A federal judge ruled Tuesday that the state cannot force political parties to open their primaries to unaffiliated voters, a move that will allow the Utah Republican Party to continue to close its primaries and complicate a potential signature-gathering path to the primary ballot. U.S. District Judge David Nuffer signaled during a hearing last week that he would likely strike down the open-primary provision of SB54, as judges in other districts have repeatedly done. SB54 sought to increase voter participation in primaries by forcing the parties to allow the state’s 610,000 unaffiliated voters to cast ballots in the primary elections. But Nuffer said that encroaches on the party’s First Amendment right to association.

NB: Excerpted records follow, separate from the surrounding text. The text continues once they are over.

Relaxed structures: TaNbC2

One point defect at a time was put into TaNbC2: Nb vacancy; Nb-on-Ta antisite. The perfect cell has 32 atoms. Its lattice was held, and the atoms relaxed.

A neutral Nb vacancy in TaNbC2 (P4/mmm), 32-atom cell, relaxed in PBEsol (Quantum ESPRESSO):
{"group": "I4/mmm", "cell": {"a": 8.887, "c": 8.887}, "sites": [["C", "4d", 0, 0.5, 0.25], ["C", "4e", 0, 0, 0.2508], ["C", "8f", 0.25, 0.25, 0.25], ["C", "8i", 0, 0.2506, 0], ["C", "8j", 0, 0.2496, 0.5], ["Nb", "2b", 0, 0, 0.5], ["Nb", "4c", 0, 0.5, 0], ["Nb", "8h", 0.2447, 0.2447, 0], ["Ta", "16n", 0, 0.2463, 0.2457]]}

A neutral Nb-on-Ta antisite in TaNbC2 (P4/mmm), 32-atom cell, relaxed in PBEsol (Quantum ESPRESSO):
{"group": "I4/mmm", "cell": {"a": 8.887, "c": 8.887}, "sites": [["C", "4d", 0, 0.5, 0.25], ["C", "4e", 0, 0, 0.2513], ["C", "8f", 0.25, 0.25, 0.25], ["C", "8i", 0, 0.2512, 0], ["C", "8j", 0, 0.25, 0.5], ["Nb", "2a", 0, 0, 0], ["Nb", "16n", 0, 0.2496, 0.2496], ["Ta", "2b", 0, 0, 0.5], ["Ta", "4c", 0, 0.5, 0], ["Ta", "8h", 0.2497, 0.2497, 0]]}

“While a state has the authority to regulate elections and even require that political parties hold a primary election … [the] state may not force a political party to allow unaffiliated voters in its primary election,” Nuffer wrote. “Such a requirement is a ‘severe’ burden on the political party’s First Amendment rights because it dilutes the party’s ability to determine its candidates.”
For example, the Constitution Party has only 4,000 members. Nuffer reasoned that, if the party was forced to open its primaries to the state’s 610,000 unaffiliated voters, those unaffiliated voters could easily overwhelm the party’s actual members and deny the party the ability to pick its own candidates.
However, Nuffer upheld a provision in SB54 that allows candidates to earn a spot on the primary ballot by gathering a requisite number of signatures, rather than being chosen by delegates at the party’s convention.